* [PROBLEM DESCRIPTION]:
Your task is to extract every line from the material below exactly.

* [SUPPLIED INFORMATION]:
====================
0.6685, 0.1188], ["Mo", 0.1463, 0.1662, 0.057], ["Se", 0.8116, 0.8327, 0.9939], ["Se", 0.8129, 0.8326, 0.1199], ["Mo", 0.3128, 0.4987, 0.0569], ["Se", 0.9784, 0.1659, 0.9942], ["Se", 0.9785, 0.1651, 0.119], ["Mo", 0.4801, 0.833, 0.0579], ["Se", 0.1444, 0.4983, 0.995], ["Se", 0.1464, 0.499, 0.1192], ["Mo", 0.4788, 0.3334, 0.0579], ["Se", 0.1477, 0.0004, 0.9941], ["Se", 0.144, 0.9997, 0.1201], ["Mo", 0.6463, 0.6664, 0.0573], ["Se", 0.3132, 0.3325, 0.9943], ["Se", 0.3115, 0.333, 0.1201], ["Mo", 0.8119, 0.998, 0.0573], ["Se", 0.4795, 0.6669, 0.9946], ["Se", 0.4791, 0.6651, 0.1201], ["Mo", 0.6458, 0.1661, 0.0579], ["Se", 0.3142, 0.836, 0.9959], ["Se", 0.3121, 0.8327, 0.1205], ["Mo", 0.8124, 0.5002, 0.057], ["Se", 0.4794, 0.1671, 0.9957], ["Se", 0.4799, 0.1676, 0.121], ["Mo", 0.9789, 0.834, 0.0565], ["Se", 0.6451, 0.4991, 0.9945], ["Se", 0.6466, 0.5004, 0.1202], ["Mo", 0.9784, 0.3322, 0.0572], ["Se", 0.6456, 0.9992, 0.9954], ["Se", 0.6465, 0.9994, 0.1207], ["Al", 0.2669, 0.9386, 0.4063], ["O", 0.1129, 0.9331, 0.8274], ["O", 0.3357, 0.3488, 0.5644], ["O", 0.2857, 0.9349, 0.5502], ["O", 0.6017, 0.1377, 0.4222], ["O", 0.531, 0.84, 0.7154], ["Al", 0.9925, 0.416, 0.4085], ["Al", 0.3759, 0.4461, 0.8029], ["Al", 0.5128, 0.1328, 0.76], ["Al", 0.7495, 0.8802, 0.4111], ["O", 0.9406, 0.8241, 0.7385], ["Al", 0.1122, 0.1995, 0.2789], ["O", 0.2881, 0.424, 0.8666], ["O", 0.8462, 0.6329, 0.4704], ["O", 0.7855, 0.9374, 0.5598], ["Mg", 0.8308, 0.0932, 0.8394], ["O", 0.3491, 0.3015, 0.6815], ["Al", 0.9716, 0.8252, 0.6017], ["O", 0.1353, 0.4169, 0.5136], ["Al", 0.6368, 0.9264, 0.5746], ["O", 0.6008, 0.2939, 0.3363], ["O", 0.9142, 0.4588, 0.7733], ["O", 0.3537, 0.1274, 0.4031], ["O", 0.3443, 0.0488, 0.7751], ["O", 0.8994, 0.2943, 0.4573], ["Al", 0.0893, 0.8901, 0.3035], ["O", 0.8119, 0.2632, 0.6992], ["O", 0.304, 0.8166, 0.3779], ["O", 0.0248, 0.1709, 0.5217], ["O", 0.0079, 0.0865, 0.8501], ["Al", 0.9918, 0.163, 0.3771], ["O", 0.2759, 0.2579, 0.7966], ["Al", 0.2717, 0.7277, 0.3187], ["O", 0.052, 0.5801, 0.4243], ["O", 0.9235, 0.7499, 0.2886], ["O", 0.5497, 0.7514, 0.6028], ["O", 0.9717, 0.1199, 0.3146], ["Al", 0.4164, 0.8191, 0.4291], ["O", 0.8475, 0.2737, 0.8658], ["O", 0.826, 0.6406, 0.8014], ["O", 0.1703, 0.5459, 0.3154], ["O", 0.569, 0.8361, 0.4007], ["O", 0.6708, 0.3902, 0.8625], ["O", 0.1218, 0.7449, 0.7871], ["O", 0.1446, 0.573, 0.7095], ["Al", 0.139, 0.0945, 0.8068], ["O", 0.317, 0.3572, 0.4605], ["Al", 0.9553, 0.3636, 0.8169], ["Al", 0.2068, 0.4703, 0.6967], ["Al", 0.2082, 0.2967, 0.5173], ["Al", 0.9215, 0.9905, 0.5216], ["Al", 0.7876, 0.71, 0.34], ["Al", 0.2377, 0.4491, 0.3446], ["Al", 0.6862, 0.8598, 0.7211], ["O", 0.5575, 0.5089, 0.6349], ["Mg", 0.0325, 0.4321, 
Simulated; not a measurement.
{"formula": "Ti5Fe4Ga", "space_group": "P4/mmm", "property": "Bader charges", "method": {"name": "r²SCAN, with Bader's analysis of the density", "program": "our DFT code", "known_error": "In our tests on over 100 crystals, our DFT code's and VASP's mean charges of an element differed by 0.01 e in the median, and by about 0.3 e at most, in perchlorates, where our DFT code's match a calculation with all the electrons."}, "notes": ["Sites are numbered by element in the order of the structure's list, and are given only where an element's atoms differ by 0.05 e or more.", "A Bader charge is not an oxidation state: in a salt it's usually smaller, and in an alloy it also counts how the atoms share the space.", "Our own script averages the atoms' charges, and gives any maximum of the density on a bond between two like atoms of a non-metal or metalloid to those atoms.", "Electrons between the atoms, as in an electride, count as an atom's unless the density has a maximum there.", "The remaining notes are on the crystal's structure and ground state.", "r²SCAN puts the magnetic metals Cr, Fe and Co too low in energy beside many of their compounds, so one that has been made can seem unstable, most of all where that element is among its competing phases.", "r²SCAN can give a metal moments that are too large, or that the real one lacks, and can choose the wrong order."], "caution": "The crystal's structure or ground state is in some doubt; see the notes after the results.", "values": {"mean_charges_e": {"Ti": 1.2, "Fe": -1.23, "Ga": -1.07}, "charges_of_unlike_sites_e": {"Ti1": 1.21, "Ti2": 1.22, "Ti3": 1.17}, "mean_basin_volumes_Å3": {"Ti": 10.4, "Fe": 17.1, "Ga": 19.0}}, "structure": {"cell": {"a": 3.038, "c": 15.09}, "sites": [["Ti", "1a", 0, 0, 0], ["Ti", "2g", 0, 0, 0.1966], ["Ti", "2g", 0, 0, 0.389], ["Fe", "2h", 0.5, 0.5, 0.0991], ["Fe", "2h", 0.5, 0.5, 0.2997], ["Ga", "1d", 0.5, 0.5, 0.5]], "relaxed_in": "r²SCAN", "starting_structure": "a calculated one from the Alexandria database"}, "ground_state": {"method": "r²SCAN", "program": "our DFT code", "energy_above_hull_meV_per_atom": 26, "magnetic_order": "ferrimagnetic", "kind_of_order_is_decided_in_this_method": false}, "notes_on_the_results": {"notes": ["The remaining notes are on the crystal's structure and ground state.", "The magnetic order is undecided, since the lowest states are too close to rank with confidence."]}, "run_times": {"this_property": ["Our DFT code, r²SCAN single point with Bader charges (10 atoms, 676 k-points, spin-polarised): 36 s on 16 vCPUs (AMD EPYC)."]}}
====================
* [PROBLEM SOLUTION]:
0.6685, 0.1188], ["Mo", 0.1463, 0.1662, 0.057], ["Se", 0.8116, 0.8327, 0.9939], ["Se", 0.8129, 0.8326, 0.1199], ["Mo", 0.3128, 0.4987, 0.0569], ["Se", 0.9784, 0.1659, 0.9942], ["Se", 0.9785, 0.1651, 0.119], ["Mo", 0.4801, 0.833, 0.0579], ["Se", 0.1444, 0.4983, 0.995], ["Se", 0.1464, 0.499, 0.1192], ["Mo", 0.4788, 0.3334, 0.0579], ["Se", 0.1477, 0.0004, 0.9941], ["Se", 0.144, 0.9997, 0.1201], ["Mo", 0.6463, 0.6664, 0.0573], ["Se", 0.3132, 0.3325, 0.9943], ["Se", 0.3115, 0.333, 0.1201], ["Mo", 0.8119, 0.998, 0.0573], ["Se", 0.4795, 0.6669, 0.9946], ["Se", 0.4791, 0.6651, 0.1201], ["Mo", 0.6458, 0.1661, 0.0579], ["Se", 0.3142, 0.836, 0.9959], ["Se", 0.3121, 0.8327, 0.1205], ["Mo", 0.8124, 0.5002, 0.057], ["Se", 0.4794, 0.1671, 0.9957], ["Se", 0.4799, 0.1676, 0.121], ["Mo", 0.9789, 0.834, 0.0565], ["Se", 0.6451, 0.4991, 0.9945], ["Se", 0.6466, 0.5004, 0.1202], ["Mo", 0.9784, 0.3322, 0.0572], ["Se", 0.6456, 0.9992, 0.9954], ["Se", 0.6465, 0.9994, 0.1207], ["Al", 0.2669, 0.9386, 0.4063], ["O", 0.1129, 0.9331, 0.8274], ["O", 0.3357, 0.3488, 0.5644], ["O", 0.2857, 0.9349, 0.5502], ["O", 0.6017, 0.1377, 0.4222], ["O", 0.531, 0.84, 0.7154], ["Al", 0.9925, 0.416, 0.4085], ["Al", 0.3759, 0.4461, 0.8029], ["Al", 0.5128, 0.1328, 0.76], ["Al", 0.7495, 0.8802, 0.4111], ["O", 0.9406, 0.8241, 0.7385], ["Al", 0.1122, 0.1995, 0.2789], ["O", 0.2881, 0.424, 0.8666], ["O", 0.8462, 0.6329, 0.4704], ["O", 0.7855, 0.9374, 0.5598], ["Mg", 0.8308, 0.0932, 0.8394], ["O", 0.3491, 0.3015, 0.6815], ["Al", 0.9716, 0.8252, 0.6017], ["O", 0.1353, 0.4169, 0.5136], ["Al", 0.6368, 0.9264, 0.5746], ["O", 0.6008, 0.2939, 0.3363], ["O", 0.9142, 0.4588, 0.7733], ["O", 0.3537, 0.1274, 0.4031], ["O", 0.3443, 0.0488, 0.7751], ["O", 0.8994, 0.2943, 0.4573], ["Al", 0.0893, 0.8901, 0.3035], ["O", 0.8119, 0.2632, 0.6992], ["O", 0.304, 0.8166, 0.3779], ["O", 0.0248, 0.1709, 0.5217], ["O", 0.0079, 0.0865, 0.8501], ["Al", 0.9918, 0.163, 0.3771], ["O", 0.2759, 0.2579, 0.7966], ["Al", 0.2717, 0.7277, 0.3187], ["O", 0.052, 0.5801, 0.4243], ["O", 0.9235, 0.7499, 0.2886], ["O", 0.5497, 0.7514, 0.6028], ["O", 0.9717, 0.1199, 0.3146], ["Al", 0.4164, 0.8191, 0.4291], ["O", 0.8475, 0.2737, 0.8658], ["O", 0.826, 0.6406, 0.8014], ["O", 0.1703, 0.5459, 0.3154], ["O", 0.569, 0.8361, 0.4007], ["O", 0.6708, 0.3902, 0.8625], ["O", 0.1218, 0.7449, 0.7871], ["O", 0.1446, 0.573, 0.7095], ["Al", 0.139, 0.0945, 0.8068], ["O", 0.317, 0.3572, 0.4605], ["Al", 0.9553, 0.3636, 0.8169], ["Al", 0.2068, 0.4703, 0.6967], ["Al", 0.2082, 0.2967, 0.5173], ["Al", 0.9215, 0.9905, 0.5216], ["Al", 0.7876, 0.71, 0.34], ["Al", 0.2377, 0.4491, 0.3446], ["Al", 0.6862, 0.8598, 0.7211], ["O", 0.5575, 0.5089, 0.6349], ["Mg", 0.0325, 0.4321, 
Simulated; not a measurement.
{"formula": "Ti5Fe4Ga", "space_group": "P4/mmm", "property": "Bader charges", "method": {"name": "r²SCAN, with Bader's analysis of the density", "program": "our DFT code", "known_error": "In our tests on over 100 crystals, our DFT code's and VASP's mean charges of an element differed by 0.01 e in the median, and by about 0.3 e at most, in perchlorates, where our DFT code's match a calculation with all the electrons."}, "notes": ["Sites are numbered by element in the order of the structure's list, and are given only where an element's atoms differ by 0.05 e or more.", "A Bader charge is not an oxidation state: in a salt it's usually smaller, and in an alloy it also counts how the atoms share the space.", "Our own script averages the atoms' charges, and gives any maximum of the density on a bond between two like atoms of a non-metal or metalloid to those atoms.", "Electrons between the atoms, as in an electride, count as an atom's unless the density has a maximum there.", "The remaining notes are on the crystal's structure and ground state.", "r²SCAN puts the magnetic metals Cr, Fe and Co too low in energy beside many of their compounds, so one that has been made can seem unstable, most of all where that element is among its competing phases.", "r²SCAN can give a metal moments that are too large, or that the real one lacks, and can choose the wrong order."], "caution": "The crystal's structure or ground state is in some doubt; see the notes after the results.", "values": {"mean_charges_e": {"Ti": 1.2, "Fe": -1.23, "Ga": -1.07}, "charges_of_unlike_sites_e": {"Ti1": 1.21, "Ti2": 1.22, "Ti3": 1.17}, "mean_basin_volumes_Å3": {"Ti": 10.4, "Fe": 17.1, "Ga": 19.0}}, "structure": {"cell": {"a": 3.038, "c": 15.09}, "sites": [["Ti", "1a", 0, 0, 0], ["Ti", "2g", 0, 0, 0.1966], ["Ti", "2g", 0, 0, 0.389], ["Fe", "2h", 0.5, 0.5, 0.0991], ["Fe", "2h", 0.5, 0.5, 0.2997], ["Ga", "1d", 0.5, 0.5, 0.5]], "relaxed_in": "r²SCAN", "starting_structure": "a calculated one from the Alexandria database"}, "ground_state": {"method": "r²SCAN", "program": "our DFT code", "energy_above_hull_meV_per_atom": 26, "magnetic_order": "ferrimagnetic", "kind_of_order_is_decided_in_this_method": false}, "notes_on_the_results": {"notes": ["The remaining notes are on the crystal's structure and ground state.", "The magnetic order is undecided, since the lowest states are too close to rank with confidence."]}, "run_times": {"this_property": ["Our DFT code, r²SCAN single point with Bader charges (10 atoms, 676 k-points, spin-polarised): 36 s on 16 vCPUs (AMD EPYC)."]}}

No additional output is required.